AI Services

STA Consulting Engineers

Assessing AI for Building Plan Parameter Extraction

Structured AI Evaluation

Testing what AI can reliably extract from real building plans

Benchmarking parameters, prompts, and the role of human review.

The Challenge

STA Consulting Engineers wanted to explore whether AI could help their engineering team extract important parameters from PDF building plans.

This was a valuable opportunity because plan review and parameter extraction can be time-consuming, repetitive, and difficult to scale. The key question was not simply whether AI could read the plans, but whether it could do so accurately enough to support a practical workflow.

Our Approach

We conducted a structured study using a large dataset of real building plans supplied by STA.

The work involved testing AI performance across a range of important parameters and comparing the impact of different prompt approaches on extraction accuracy. Rather than treating AI as a black box, the study was designed to evaluate performance in a systematic and measurable way.

What we evaluated

AI extraction accuracy across multiple plan parameters
The effect of different prompt designs on output quality
Which information types were more or less suitable for AI extraction
Where human interpretation remained important

What We Found

The results showed mixed accuracy across the different parameters tested.

Some parameters were more suitable for AI extraction than others, while certain types of information remained difficult to extract consistently. We also found that prompt design had a noticeable impact on results, with some prompt approaches performing better than others.

One of the most important findings was that the areas where AI struggled were often the same areas that humans found difficult to interpret from the source plans.

Illustrative results from the benchmark

STA supplied 200 test cases covering a range of parameters they wanted investigated.
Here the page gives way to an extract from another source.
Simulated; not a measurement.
{"formula": "MnPdPt2", "space_group": "P4/mmm", "property": "magnetic ground state among collinear orders", "method": {"name": "r²SCAN", "program": "dft", "known_error": "On metals of V to Ni other than oxides and halides in our tests, it told rightly whether a magnet has a net moment or is an antiferromagnet in 82 of 96, made strong magnets' net moments 14% too large on average, and gave moments to 13 of 22 that have no magnetic order. Its competing phases and elements may have used any of our builds. Put on one zero, their energies agreed within 0.13 meV per atom in nine of ten, but about one magnetic run in fifty ended in another state."}, "notes": ["The moments are spins alone, and a site's is that within a sphere whose radius is about 0.4 of its atom's shortest bond.", "The values with spin–orbit coupling rest on a further run, with no atom moved and the spins started along c. All the others leave it out.", "Plain r²SCAN's moments in the antiferromagnetic metals that we tested were about right where the measured ones are large, but 1 to 2 μB too high where those are about 2 μB or less. Plain r²SCAN also gives moments, small or large, to many metals that have no magnetic order."], "caution": "Some of these results are doubtful; see the notes after them.", "values": {"magnetic_order": "antiferromagnetic", "kind_of_order_is_decided_in_this_method": true, "net_moment_μB_per_formula_unit": 0.0, "site_moments_μB": {"Mn": [3.94, -3.94]}, "with_spin_orbit": {"sizes_of_spin_moments_μB": {"Mn": 3.93}}, "without_it_on_the_same_k_points": {"sizes_of_spin_moments_μB": {"Mn": 3.95}}, "list_of_orders": [{"order": "the ground state's order (spins opposed in all of the Mn–Mn pairs at 2.79 Å, none at 3.95 Å and all at 7.70 Å)", "energy_meV_per_magnetic_atom": -174}, {"order": "spins opposed in all of the Mn–Mn pairs at 2.79 Å, none at 3.95 Å and none at 7.70 Å", "energy_meV_per_magnetic_atom": -133}, {"order": "spins opposed in 3/4 of the Mn–Mn pairs at 2.79 Å, half at 3.95 Å and all at 7.70 Å", "energy_meV_per_magnetic_atom": -132}, {"order": "spins opposed in half of the Mn–Mn pairs at 2.79 Å, half at 3.95 Å and all at 7.70 Å", "energy_meV_per_magnetic_atom": -99}, {"order": "parallel spins", "energy_meV_per_magnetic_atom": 0}]}, "structure": {"cell": {"a": 2.766, "c": 7.769}, "sites": [["Mn", "1a", 0, 0, 0], ["Pd", "1b", 0, 0, 0.5], ["Pt", "2h", 0.5, 0.5, 0.2377]], "relaxed_in": "r²SCAN", "starting_structure": "a calculated one from the Alexandria database"}, "ground_state": {"method": "r²SCAN", "program": "dft", "energy_above_hull_meV_per_atom": 30}, "notes_on_the_results": {"notes": ["By their coarse meshes of k-points, the list's energies can be several meV off.", "Another structure of this formula, one from Alexandria in space group P4/mmm too but with its atoms arranged differently, lies 30 meV per atom below the crystal.", "Spins are opposed in all of the Mn–Mn pairs at 2.77 Å and in none at 3.91 Å. The spins form alternating (111) layers, 1.9 Å apart.", "This is the lowest state found from nine collinear starts. The list's distances and energies, per Mn, are from rougher runs with fewer k-points, on the structure relaxed from parallel spins. With the two compared states relaxed and with the full k-points, this state lies 180 meV per Mn below parallel spins. The list leaves out further states, from −96 up."]}}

By way of example, this case study highlights two of them: roof pitch and roof shape.

Example 1: Roof Pitch

The aim was to get results within a 5 degree tolerance.
The outcome was that 157 out of 200 plans were within that tolerance.
10 out of 200 plans, or 5%, were flagged as having no result or requiring review.

Closer inspection of those no-result cases showed that some PDFs passed to the AI did not contain usable roof information. That is a useful result in itself, because those cases can be immediately flagged for human review rather than forcing a low-confidence answer.

Example 2: Roof Shape

The aim was to classify the roof shape against the baseline categories used in the study.
The outcome was that 156 out of 200 plans matched the baseline directly.
34 plans disagreed with the baseline, while 10 plans returned either no result or Human review Required.
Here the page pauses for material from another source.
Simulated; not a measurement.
{"formula": "TiAs", "space_group": "P6_3/mmc", "property": "pair of antisites", "of": {"defect": "As and Ti on each other's sites", "charge": 0}, "method": {"name": "r²SCAN supercell, relaxed in a fixed cell", "program": "dft", "known_error": "It wasn't checked against measurement; in our tests larger cells changed it by up to 0.52 eV, and may change it by more where the two atoms aren't neighbours or leave their sites."}, "notes": ["Two nearby atoms of unlike elements, from among As and Ti, were exchanged in a supercell of 56 atoms that repeats every 9.6 Å, and all atoms were relaxed in the fixed cell.", "An element's sites are numbered in the order in which the structure lists them."], "structure": {"cell": {"a": 3.643, "c": 12.026}, "sites": [["Ti", "4f", "1/3", "2/3", 0.6175], ["As", "2a", 0, 0, 0], ["As", "2c", "1/3", "2/3", 0.25]], "relaxed_in": "r²SCAN", "starting_structure": "a calculated one from the Materials Project"}, "values": {"energy_to_exchange_two_nearby_atoms_eV": 6.12}, "ground_state": {"method": "r²SCAN", "program": "dft", "energy_above_hull_meV_per_atom": 0, "magnetic_order": "none"}, "notes_on_the_results": {"notes": ["The cheapest pair that stays exchanged is As1–Ti (2.53 Å), whose exchange takes 6.12 eV.", "The mean distance to the atoms that were nearest to each site goes from 2.53 to 2.86 Å with Ti on As1's site (5 Ti and 1 As, which end at 2.38 to 3.28 Å) and from 2.59 to 2.77 Å with As on Ti's site (1 Ti and 5 As, which end at 2.38 to 3.18 Å). Those atoms are each site's nearest before the swap, and needn't be so afterwards. The distances that shorten by 0.4 Å or more, to under 3.6 Å, are 3 As–Ti from 3.65 to 2.67 Å, 1 As–Ti from 3.19 to 2.66 Å, 1 Ti–Ti from 4.44 to 3.27 Å, 2 As–Ti from 3.64 to 2.97 Å and 1 As–As from 4.50 to 3.57 Å. In all, 1 As and 1 Ti move by 1.0 to 1.2 Å.", "The exchanged atoms' moments: Ti +0.6 μB, against +0.0 on its own site. Each is counted in a sphere whose size follows the atom's shortest bond, so part of a change can come from that. It has a moment of 1.38 μB.", "A learned potential (PET-OMat) gave DFT its first guesses, and found no other low minimum by pushing the atoms around this pair, leaving aside any in which it goes back. Also relaxed: As2–Ti (4.42 Å) from a pushed guess, 0.79 eV higher; As2–Ti (4.50 Å) from its first guess, 0.95 eV higher; As2–Ti (4.50 Å) from a pushed guess, 1.01 eV higher; As2–Ti (4.42 Å) from its first guess, 1.50 eV higher. Part of that comparison is only on the relaxation's coarser k-points. As2–Ti (2.64 Å) doesn't count, since on relaxing one of the two atoms goes back to its own site. But the exchange of As2–Ti (2.64 Å) then leaves another defect, with an atom of Ti 2.4 Å from the nearest Ti site. That takes only about 3.9 eV, on the relaxation's k-points and with no further check, so the crystal may disorder more easily than its swap suggests."]}, "run_times": {"this_property": ["The learned potential PET-OMat, relaxations of a supercell with an antisite pair, 2 runs (56 atoms, 2 defect positions): 38 to 43 s each on 16 vCPUs (AMD EPYC).", "r²SCAN relaxation in a fixed cell, 10 runs (56 atoms, 3×3×3 k-mesh): from 74 s (5 steps) to 6.1 min (spin-polarised, 6 steps) on 16 vCPUs (AMD EPYC), summing to 29 min.", "r²SCAN single point, 12 runs (56 atoms): from 1.8 min (3×3×3 k-mesh, spin-polarised) to 13 min (180 k-points, spin-polarised) on 16 vCPUs (AMD EPYC), summing to 63 min.", "r²SCAN single point, 2 runs (8 atoms): 9 s (189 k-points) and 21 s (1,260 k-points) on 4 vCPUs (AMD EPYC).", "Together these used 25 vCPU-hours.", "Its runs, timed or not, include those on the perfect crystal."]}}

Importantly, the largest disagreement cluster was Human = GABLE versus AI = HIP. The results suggest this may partly reflect interpretation differences as a human knows that for roof shapes which are hard to classify it is best to select the more conservative Gable shape.

The Insight

Instead of asking, "Can AI replace this task?", the more useful question became:

How can AI and human review be combined to make the overall process faster, simpler, and more reliable?

The Outcome

The project gave STA clearer evidence about where AI could add value and where caution was needed.

It also helped shape a more practical path forward by highlighting:

where AI extraction showed promise
where prompt optimisation could improve results
where human-in-the-loop review would remain important
where workflow simplification could reduce checking effort
how better process design could improve efficiency overall

Why This Matters

For organisations considering AI, the real value is often not a simple yes-or-no answer.

It is gaining a clearer understanding of what AI can do well, where it struggles, what level of human oversight is still needed, and how the workflow can be redesigned to achieve better outcomes.

This case study shows how systematic testing can turn AI from an uncertain idea into a more informed and practical decision.